Up to $10 billion would be dedicated to freight, and half of that would be distributed through a two-tiered incentive grant program for states. Other incentives include will include creating a state freight advisory council and state freight plan, and collaborating with neighboring states to analyze infrastructure needs. The remaining $5 billion, plus any unused money from the state-based incentive grant program, would be distributed through a discretionary competitive grant program to support freight-related infrastructure investments across all freight-carrying modes.
“Failing to act before the Highway Trust Fund runs out is unacceptable – and unaffordable,” Foxx said. “This proposal offers the kind of job creation and certainty that the American people want and deserve.”
The GROW AMERICA Act — Generating Renewal, Opportunity and Work with Accelerated Mobility, Efficiency and Rebuilding of Infrastructure and Communities throughout America — will prop up the Highway Trust Fund and rely on business tax reform to generate money for infrastructure projects, Foxx says.

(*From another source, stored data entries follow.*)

NiAs-type FeN
functional: r²SCAN
single-crystal elastic constant C11: 239 GPa
single-crystal elastic constant C12: 3.9 GPa
single-crystal elastic constant C13: -49.2 GPa
single-crystal elastic constant C33: 493 GPa
single-crystal elastic constant C44: 65.6 GPa

intermetallic LaAgZn2Al in Imm2
functional: r²SCAN
single-crystal elastic constant C44: 35.4 GPa
single-crystal elastic constant C55: 33.8 GPa
single-crystal elastic constant C66: 27.0 GPa

C14H13PS in P21
functional: r²SCAN+rVV10
single-crystal elastic constant C44: 6.9 GPa
single-crystal elastic constant C55: 4.1 GPa
single-crystal elastic constant C66: 4.4 GPa
single-crystal elastic constant C15: -2.4 GPa
single-crystal elastic constant C25: 0.7 GPa
single-crystal elastic constant C35: 1.0 GPa

La5Ge2C2 in Pbam
functional: r²SCAN
single-crystal elastic constant C11: 76.5 GPa
single-crystal elastic constant C12: 37.7 GPa
single-crystal elastic constant C13: 44.5 GPa
single-crystal elastic constant C22: 92.8 GPa
single-crystal elastic constant C23: 40.2 GPa
single-crystal elastic constant C33: 117 GPa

Calculated properties

## low-density non-crystalline InGaZnO4 (mass density 4.75 g/cm³), O atom (bonded to 2 Ga and 1 Zn; 2.82 Å from the defect) (the lower in coupling of 2 such) at an O vacancy (charge 0; the missing O was bonded to 1 In, 1 Ga and 1 Zn; nearest metals Ga at 1.5 Å, In at 1.9 Å, Zn at 2.2 Å, Ga at 3.3 Å and Ga at 3.4 Å)
r2SCAN meta-GGA results
remark: such values missed their lab check; a learned potential made the glass
quadrupole coupling C_Q of ¹⁷O: -4.13 MHz
field-gradient asymmetry η: 0.81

While most of the bill's details were already leaked in bits and pieces, most of the trucking industry groups were quick to attack the fact it gives states the authority to toll existing Interstates and with an expanded share of funding for transit and rail programs.

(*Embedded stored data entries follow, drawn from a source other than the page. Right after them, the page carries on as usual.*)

Calculated properties

Within LAK on r2SCAN geometries, an In atom (bonded to 5 O; to 6 O without the defect; 2.69 Å from the defect) at an O vacancy holding one H (charge +1; as H on metal; the missing O was bonded to 3 In and 1 Zn; nearest metals Zn at 2.0 Å, In at 2.1 Å, In at 2.2 Å, In at 2.7 Å and Zn at 2.8 Å) in non-crystalline In-Zn oxide of metal composition In:Zn = 1:3 (remark: such values missed their lab check, which had only other elements; a learned potential made the glass) is found to have a ¹¹⁵In NMR quadrupolar coupling parameter C_Q of 159 MHz.
Within harmonic transition-state theory on optB88-vdW//rev-vdW-DF2, the reaction CH3CH(CH3)NCHCHNC(CH3)CH3* → CH3CH(CH3)NCHCHNC(CH2)CH3* + H* on Al/Co-terminated CoAl(110) (remark: the same calculation in rev-vdW-DF2 missed its lab check on barriers; the program warned about an electronic state) is found to have a log10 kf(200 °C) in s⁻¹ of 7.0, a log10 kf(300 °C) in s⁻¹ of 8.2, a log10 kf(400 °C) in s⁻¹ of 9.0 and a log10 of the site-normalized backward rate constant in s⁻¹ at unit coverages, 300 °C of 1.6.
GeIn3SbSe7 [P3m1] was studied in rSCAN (remark: doubtful: it includes the strain energy of another functional's geometry), where its formation enthalpy equals -0.48 eV per atom.
Ti2HfCN2 [C2/m] was studied in BLYP (remark: doubtful: it includes the strain energy of another functional's geometry), where its formation enthalpy equals -1.43 eV per atom.
Within DFT-PBE, orthorhombic Ca$_{2}$TiSnO$_{6}$ [Amm2, no. 38] is found to have a formation enthalpy of -2.60 eV per atom.
Within SevenNet-l3i5+D3(BJ) (machine-learned potential), orthorhombic MgSnO$_{2}$ [Pmm2, no. 25] is found to have a formation enthalpy of -1.81 eV per atom.
Within DFT (LDA), rhombohedral ZrSi$_{6}$C$_{4}$Ge$_{3}$ [R3m, no. 160] is found to have a formation enthalpy of 0.07 eV per atom.
Within AM05, rhombohedral SrAg$_{2}$ZrSn$_{2}$ [R3m, no. 160] is found to have a formation enthalpy of -0.30 eV per atom.
Within DFT (LDA), monoclinic InAl$_{3}$O$_{6}$ [Cm, no. 8] (remark: doubtful: it includes the strain energy of another functional's geometry) is found to have a formation enthalpy of -2.92 eV per atom.
Within DFT-PBE, monoclinic IrPd$_{3}$Si$_{4}$ [Pm, no. 6] is found to have a formation enthalpy of -0.59 eV per atom.
monoclinic ZnSe$_{2}$O$_{5}$ [C2/c, no. 15] was studied in SevenNet-l3i5 (machine-learned potential), where its formation enthalpy equals -0.92 eV per atom. As measured, ZnSe2O5 (Pbcn) has a formation enthalpy of -888.3 kJ/mol, or -1.151 eV/atom (298 K, approximate, derived from dissolution enthalpy, acid solution calorimetry).
monoclinic Zr$_{4}$PtZn [C2/m, no. 12] was studied in SevenNet-0 (machine-learned potential), where its formation enthalpy equals -0.45 eV per atom.
orthorhombic TaRu$_{3}$C$_{4}$ [Cmmm, no. 65] was studied in DFT-PBEsol (remark: doubtful: it includes the strain energy of another functional's geometry), where its formation enthalpy equals 0.50 eV per atom.
Within r2SCAN+D3(BJ)-ATM, LaPt2Si2 [I4/mmm] (remark: doubtful: it includes the strain energy of another functional's geometry) is found to have a formation enthalpy of -1.10 eV per atom.
orthorhombic Bi$_{2}$WO$_{6}$ [Aea2, no. 41] was studied in DFT-PBEsol, where its formation enthalpy equals -1.79 eV per atom. Experiment gives Bi2WO6 (Pca21) a formation enthalpy of -1441 kJ/mol (oxide-melt solution calorimetry).
orthorhombic IrNiSi$_{2}$ [Pmm2, no. 25] was studied in DFT-PBE, where its formation enthalpy equals -0.50 eV per atom.
A 2D form of Hf$_{2}$Zr$_{2}$S$_{3}$Se$_{5}$ was studied in MACE-MPA-0 (machine-learned potential), where its formation enthalpy equals -1.43 eV per atom.
Within DFT-PBEsol, rhombohedral Sr$_{2}$BN$_{2}$Cl [R$\bar{3}$m, no. 166] is found to have a formation enthalpy of -1.54 eV per atom.
monoclinic Na$_{2}$LiSb$_{3}$S$_{6}$ [P2/m, no. 10] was studied in DFT-PBE, where its formation enthalpy equals -0.59 eV per atom.
FeCoNi2 [F-43m] was studied in DFT-PBEsol, where its formation enthalpy equals 0.04 eV per atom.
Within PET-MAD-S 1.6 (machine-learned potential), tetragonal GeSc$_{2}$Te$_{4}$ [I$\bar{4}$m2, no. 119] is found to have a formation enthalpy of -0.95 eV per atom.
hexagonal InAlS$_{3}$ [P6$_{3}$/mmc, no. 194] was studied in DFT-PBE, where its formation enthalpy equals -0.71 eV per atom.
trigonal Li$_{3}$Ag$_{3}$F$_{5}$Br [P3m1, no. 156] was studied in DFT (LDA), where its formation enthalpy equals -2.00 eV per atom.
trigonal GeMg$_{2}$Se$_{3}$ [P$\bar{3}$m1, no. 164] was studied in RPBE, where its formation enthalpy equals -0.91 eV per atom.
Within DFT-PBE, wurtzite CdSe [P63mc] is found to have a formation enthalpy of -0.62 eV per atom. In the lab, it shows a formation enthalpy of -136 kJ/mol (hexagonal).
Within PET-OMat-S (machine-learned potential), Co4HfTiSi4 [Cmmm] is found to have a formation enthalpy of -0.68 eV per atom.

“Any proposal that moves away from a user-fee funded transportation system is not going to be acceptable to the American trucking industry, period,” American Trucking Associations President and CEO Bill Graves said. “Furthermore, we have real questions about the viability of the administration’s plan to use one-time proceeds from an unspecified and unlikely to pass corporate tax reform idea, along with inefficient highway tolling or private capital financing.”
While trucks move nearly 70 percent of all U.S. freight, the administration proposal uses the words “truck,” “trailer” or “motor carrier” just 91 times, while referencing “train” or “rail” a remarkable 518 times, ATA points out.
“Even more disheartening, the only reference to trucking in the administration’s announcement is a proposal by the Department of Transportation to impose a one-size-fits-all compensation model on an incredibly diverse industry – an extraordinarily misguided proposal for a department that claims to be data-driven,” added ATA Executive Vice President Dave Osiecki.
Not surprisingly, the International Bridge, Tunnel and Turnpike Association applauded the tolling language in the bill, calling it “a bold step.”
“In releasing their proposal today, Secretary Foxx and the administration recognize the importance of giving states the maximum amount of flexibility to use all appropriate funding and financing tools to meet their 21st century funding challenges,” said Patrick Jones, executive director and CEO of IBTTA. “Now is the time to incorporate new and innovative ways to fund our nation’s transportation needs. Today’s administration proposal opens the door for state governments to take advantage of all the tools in the toolbox to meet their local transportation funding needs.”